Andy Garcia in "For Greater Glory"  

Crafted with all the subtlety of a cannon blast, "For Greater Glory" is a merciless slog even when compared to other ’horrors of war’ films. A chronicle of Mexico’s oft-forgotten Cristeros War, spurred on by then President Calles decision to outlaw Christianity and public displays of faith, the film follows Christian crusaders as they fight and sacrifice for their cause. Like, say, "Red Tails," it is a moment in history more than worthy of our time and attention. But, also like "Red Tails," I just wish there had been more focus on the craft of the movie, and not so much focus on the crass moments of manipulation.

The most glaring issue is the length; at 2 hours and 23 minutes, getting through this film feels like a war in of itself. The battle scenes are visually bare; there’s not a dynamic moment in the whole film. And it’s hard to mine emotion from the maudlin plot - which, at its most operatic, plays around with the lives of pre-teen soldiers (to the audible dismay of many of the mothers in my audience) - when it is so much more dedicated to cliché speeches and rousing moments of victory than it is to honest character work and serious observations about religious struggle. I found myself struggling to stay awake, having got the message that ’religious persecution is bad’ two scenes in, the film had nothing left to say to me for the next 130 minutes.


Eva Longoria in "For Greater Glory"  

I’m not speaking out against melodramatic tales of war; that’s a cinematic tradition ranging from the early days of Lewis Milestone and John Ford to films from months ago like "The Flowers of War" and "In Darkness."

But there’s simply nothing to recommend about "For Greater Glory": its message is admirable, important, even integral, but the film is not. It’s dialogue scenes are stilted; with all the accents whitewashed out and even star Andy Garcia (as the non-religious everyman) using an intonation that calls Brooklyn to mind, not Mexico. The photography is uninspired, with first-time helmer Dean Wright (a visual effects man by trade) aiming for an epic feel and coming out with a typical one. And don’t get me going on the intelligence-insulting score, which feels the need to underline every emotion you’re meant to feel with overbearing aggression (and this isn’t a one-time thing either - it’s every scene.)


Oscar Isaac in "For Greater Glory"  

The bright spots, like a performance from Oscar Isaac (of "Drive" and "W/E" fame) are few and far between; stranded among the endless cannon blasts and slow-motion moments of embellished emotion. But any attempt at honest pathos is immediately thwarted by the tone deaf loudness of the film - nothing ever feels honest, every scene is big and important, dealing in martyrdom and inspirational speeches and selfless decisions but never paying mind to the small moments that lead to the big ones.

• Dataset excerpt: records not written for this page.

Estimates, from a fitted model

Each compound, then its ML-estimated characteristic Debye temperature [K]
PtGdSi is 260
Al2GdCs3O6 is 290
BaIr2Al2 is 250
Ta0.99Re0.01 [Im-3m] is 250
ZrSrAs is 270
PtAsSe is 260
Pt2HfIn [Fm-3m] is 190
ZnBaRbF5 is 270
Pd2GaNb is 200
Zr3Y6La10 is 180
Fe3Ge0.1P0.9 is 410
Ni13Pr is 400
Yb2Ga10Rh3 [P4/mbm] is 280
Bi14Au3 is 100
Ti3P is 410
TbSbO4 is 420
Er6SiS5 is 290
AgInI4 is 100
PPt2Bi2 is 180
Gd0.32Ce0.68Ni3 is 300
LuYO3 is 440
Ni3Al4Nb9 is 400
Pd2AlEr is 240
Pd2MnAs2 is 200
Ga3GeRh is 300
PtInNb is 290
Co3OSn is 290
In4CaC is 210
LuNi0.68B0.4Si2.73 is 440
Ag2SmP [Fm-3m] is 230
Te4Mn2O [Fd-3m] is 180
Be5Rh is 790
{"formula": "Ir6Ge2Si", "sg": "P-62m", "xc": "ML-r2SCAN meta-GGA", "visible transmittance T_vis at a film thickness of 10 nm [%]": 18.0}
{"formula": "Ba3Ti4Zn7", "sg": "C2/m, monoclinic", "xc": "ML-r2SCAN meta-GGA", "visible transmittance T_vis at a film thickness of 10 nm [%]": 28.3}
{"formula": "BaAg11Mo", "sg": "C2/m, monoclinic", "xc": "ML-r2SCAN meta-GGA", "visible transmittance T_vis at a film thickness of 10 nm [%]": 28.9}
{"formula": "CaFe3Ga2", "sg": "P6/mmm", "xc": "ML-r2SCAN meta-GGA", "visible transmittance T_vis at a film thickness of 10 nm [%]": 28.9}
{"formula": "CuSn4As2S4", "sg": "P3m1, trigonal", "xc": "ML-r2SCAN+rVV10", "visible transmittance T_vis at a film thickness of 10 nm [%]": 38.9}
{"formula": "Hf2NiRu", "sg": "Fm-3m, cubic", "xc": "ML-r2SCAN meta-GGA", "visible transmittance T_vis at a film thickness of 10 nm [%]": 32.9}
{"formula": "Tm5Ag2Ge", "sg": "I4/mcm, tetragonal", "xc": "ML-r2SCAN meta-GGA", "visible transmittance T_vis at a film thickness of 10 nm [%]": 36.9}
{"formula": "Y2TiP9", "sg": "P4/mmm, tetragonal", "xc": "ML-r2SCAN meta-GGA", "visible transmittance T_vis at a film thickness of 10 nm [%]": 22.4}
{"formula": "Hf6Ti2Si10Ni8Au", "sg": "P4/mbm, tetragonal", "xc": "ML-r2SCAN meta-GGA", "visible transmittance T_vis at a film thickness of 10 nm [%]": 23.3}
{"formula": "Ba4PtGa3", "sg": "Pmm2, orthorhombic", "xc": "ML-r2SCAN meta-GGA", "visible transmittance T_vis at a film thickness of 10 nm [%]": 36.5}
{"formula": "SrThZr7ZnN6", "sg": "R3m, rhombohedral", "xc": "ML-r2SCAN meta-GGA", "visible transmittance T_vis at a film thickness of 10 nm [%]": 32.4}
{"formula": "Ta8Po3TeAs3N", "sg": "P4/mmm", "xc": "ML-r2SCAN+rVV10", "visible transmittance T_vis at a film thickness of 10 nm [%]": 25.2}
{"formula": "Y3Rh5", "sg": "P-62c, hexagonal", "xc": "ML-r2SCAN meta-GGA", "visible transmittance T_vis at a film thickness of 10 nm [%]": 18.9}
{"formula": "Sc4Co3Ga", "sg": "P4/mmm, tetragonal", "xc": "ML-r2SCAN meta-GGA", "visible transmittance T_vis at a film thickness of 10 nm [%]": 27.3}
{"formula": "Ca4GdNi6Sb2Pt11", "sg": "R-3m, rhombohedral", "xc": "ML-r2SCAN meta-GGA", "visible transmittance T_vis at a film thickness of 10 nm [%]": 24.3}
{"formula": "BaNi2Al2", "sg": "Cmcm, orthorhombic", "xc": "ML-r2SCAN meta-GGA", "visible transmittance T_vis at a film thickness of 10 nm [%]": 36.0}
{"formula": "CaBiBeO4", "sg": "Imma", "xc": "ML-r2SCAN meta-GGA", "visible transmittance T_vis at a film thickness of 10 nm [%]": 90}
{"formula": "Y3Sc3Ni", "sg": "C2/m, monoclinic", "xc": "ML-r2SCAN meta-GGA", "visible transmittance T_vis at a film thickness of 10 nm [%]": 29.9}
{"formula": "Y2Ge6Ru3", "sg": "Fm-3m, cubic", "xc": "ML-r2SCAN meta-GGA", "visible transmittance T_vis at a film thickness of 10 nm [%]": 24.2}
{"formula": "Mg2CuAs", "sg": "Pmmn, orthorhombic", "xc": "ML-r2SCAN meta-GGA", "visible transmittance T_vis at a film thickness of 10 nm [%]": 21.9}
{"formula": "Sn3Ti3Ga8", "sg": "Immm, orthorhombic", "xc": "ML-r2SCAN meta-GGA", "visible transmittance T_vis at a film thickness of 10 nm [%]": 14.8}
{"formula": "V2NiSnTe7", "sg": "P-3m1", "xc": "ML-r2SCAN+rVV10", "visible transmittance T_vis at a film thickness of 10 nm [%]": 30.9}
{"formula": "TiPd9Al2", "sg": "P4/mmm, tetragonal", "xc": "ML-r2SCAN meta-GGA", "visible transmittance T_vis at a film thickness of 10 nm [%]": 12.7}
{"formula": "Ru2Pd3Sb5", "sg": "Pmn21", "xc": "ML-r2SCAN+rVV10", "visible transmittance T_vis at a film thickness of 10 nm [%]": 22.7}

## barium calcium sulfide Ba3CaS4 (Cmmm)
ML-r2SCAN+rVV10 results
first-order pressure coefficient of the electronic gap: -43 meV/GPa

It wants you to feel heart-warmed by their dedication, or devastated by the ruthlessness of the atheist villains, but despite it’s eye-clawing length it never spends enough time with the characters on a human level to make the never-ending heroic moments take hold.

There is an audience for this film. The Cristeros War is a moment in Mexican history deserving of historical significance; such fights for freedom are rarely as selfless or successful. There is an innumerable amount of people out there tired of Hollywood’s whitewashing, of its resistance to using people of other nationalities in lead roles, and of its inclination to pretend nothing exists outside of the major cities of the United States. "For Greater Glory" is a film that aims to correct these mistakes, and not for a foreign audience - for an American one. It’s a gap that needs to be filled. I just wish the film made to fill it had been half-decent.